The city typically holds only one council meeting in January because of the New Year's Day holiday week, so the next regular meeting is Jan. 21 -- although the way the calendar falls in 2020, the first Tuesday of the month would be the week after the holiday, Jan. 7.

Though they postponed the public hearing without discussing the topic themselves, council members did allow residents who turned out for the scheduled debate Tuesday to share their thoughts about the east side.

Four speakers went to the lectern, three of whom expressed general concerns about significant new residential development in East Pleasanton and a lack of necessary infrastructure such as roads, clean water and schools, while the other urged the council to prioritize more affordable housing.

"It is my concern that this public process is not going forward quite as transparently as we would like," said Kelly Cousins, president of the slow-growth citizen group PleasantonVoters.com.

"What's the rush?" Cousins added, a day after her group sent a mass email to supporters in a call for an advisory vote from the public on the east side before the plan is drafted. "Let us residents have a time to vote ... This is a very important issue; we'd like to work with you to help plan this area."

The East Pleasanton Specific Plan would be the city policy document that lays the groundwork for future development on the large swath of land on the far southeastern edge of the city long eyed for potential redevelopment with residential, commercial and other uses.

Narum's vote could ultimately prove key as she joined Thorne and Pentin in voicing support for city's staff recommendation for the planning process when the council first discussed the concept on Nov. 19. Brown and Councilwoman Julie Testa were more hesitant, though no formal vote was cast that week.

The recommended public drafting and review process centers around workshops and meetings overseen by the Planning Commission, with regular check-ins with the council along the way, as opposed to creating a new task force like what happened the last time the city undertook east side planning several years ago.

The final city deliberations on the specific plan, once completed, would occur before the council -- though a public vote on ratification remains a real possibility.

The east side was the subject of a city planning effort, including intensive task force work, from 2012 until mid-2015 when the council opted to halt the project amid public concerns about the drought, school overcrowding and general over-development in Pleasanton.

Before restarting the process this time around, city staff is looking to the council for direction on the project approach and scope of work.

City staff expects to begin the estimated 18- to 24-month planning process later this winter or in early spring, depending on when the council gives its final direction.
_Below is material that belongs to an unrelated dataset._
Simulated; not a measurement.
{"formula": "Pt2Cm2O7", "space_group": "Fd-3m", "property": "magnetic ground state among collinear orders", "method": {"name": "r²SCAN", "program": "dft", "known_error": "On compounds of Ce, Yb and the actinides in our tests, it told rightly whether a magnet has a net moment or is an antiferromagnet in 29 of 41, and gave moments to 30 of 43 that have no magnetic order."}, "notes": ["The moments are spins alone, and a site's is that within a sphere whose radius is about 0.4 of its atom's shortest bond.", "The values with spin–orbit coupling rest on a further run, with no atom moved and the spins started along c. All the others leave it out.", "Nearly all the compounds of Cm from which the hull is built are copies of like elements' compounds, so a missing competing phase is likelier than usual.", "The fillings of the 5f orbitals in these states weren't compared, so some of the difference between them may not be a coupling of the spins.", "The gap in r²SCAN is typically 20 to 30% too narrow, by our tests.", "With spin–orbit coupling a gap in r²SCAN is usually too narrow, so it needn't be nearer the real one than the gap without."], "caution": "Some of these results are doubtful; see the notes after them.", "values": {"magnetic_order": "antiferromagnetic", "kind_of_order_is_decided_in_this_method": true, "net_moment_μB_per_formula_unit": 0.0, "site_moments_μB": {"Cm": [6.27, -6.27]}, "with_spin_orbit": {"sizes_of_spin_moments_μB": {"Cm": 6.09}}, "without_it_on_the_same_k_points": {"sizes_of_spin_moments_μB": {"Cm": 6.27}}, "list_of_orders": [{"order": "spins opposed in 2/3 of the Cm–Cm pairs at 3.67 Å and 1/3 at 6.36 Å", "energy_meV_per_magnetic_atom": -21}, {"order": "the ground state's order (spins opposed in 2/3 of the Cm–Cm pairs at 3.67 Å and 2/3 at 6.36 Å)", "energy_meV_per_magnetic_atom": -21}, {"order": "spins opposed in half of the Cm–Cm pairs at 3.67 Å and half at 6.36 Å", "energy_meV_per_magnetic_atom": -15.9}, {"order": "spins opposed in 1/3 of the Cm–Cm pairs at 3.67 Å and 2/3 at 6.36 Å", "energy_meV_per_magnetic_atom": -11.0}, {"order": "parallel spins", "energy_meV_per_magnetic_atom": 0}]}, "structure": {"origin_choice": 2, "cell": {"a": 10.387}, "sites": [["Pt", "16c", 0, 0, 0], ["Cm", "16d", 0.5, 0.5, 0.5], ["O", "8b", 0.375, 0.375, 0.375], ["O", "48f", 0.335, 0.125, 0.125]], "relaxed_in": "r²SCAN", "starting_structure": "a guess, made by putting other elements into another crystal's structure, with its cell estimated from like compounds, by learned potentials and a fit to DFT's volumes"}, "ground_state": {"method": "r²SCAN", "program": "dft", "energy_above_hull_meV_per_atom": 0}, "notes_on_the_results": {"notes": ["By their coarse meshes of k-points, the list's energies can be several meV off.", "Spins are opposed in 2/3 of the Cm–Cm pairs at 3.67 Å. The spins form alternating (100) layers, 2.6 Å apart.", "This is the lowest state found from five collinear starts. The list's distances and energies, per Cm, are from rougher runs with fewer k-points, on the structure relaxed from parallel spins. With the full k-points, and relaxed only where that promised a gain, this state lies 21 meV per Cm below parallel spins. Relaxing this order promised next to no gain, so its structure is the one to which the parallel start relaxed. The order that is lowest in the list has no final run to set against this one, so the pattern of the opposed spins is in doubt."]}}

The process would be paid for by Pleasanton-based developer Ponderosa Homes, which has secured agreements with the major private property owners on the east side, but all consultant contracts would be retained and managed independently by the city, staff said.

If the Jan. 21 date holds for the east side debate, it could be a busy meeting night.

City staff said Tuesday night that the Johnson Drive Economic Development Zone -- the city's policy effort to provide the framework for a Costco store and other new redevelopment on land near the freeways' interchange -- is currently scheduled to return to the council on Jan. 21 for new deliberations after additional environmental work spurred by a lawsuit over the council's previous JDEDZ approval.

In other business

* The council's main discussion topic Tuesday was a presentation with an update on state legislation and a review of the city's position on certain housing and non-housing bills out of Sacramento.

City staff walked the council through outcomes of key bills during the 2019 legislative year, including their probable impacts on Pleasanton, as well as a look ahead at what to expect in the 2020 legislative cycle.

Local Assemblywoman Rebecca Bauer-Kahan (D-Orinda) was on hand for the discussion and spoke to the council about her legislative accomplishments in 2019, goals for 2020 and her own expectations for housing bills moving forward. The council also heard from Tri-Valley cities' lobbying firm, Townsend Public Affairs.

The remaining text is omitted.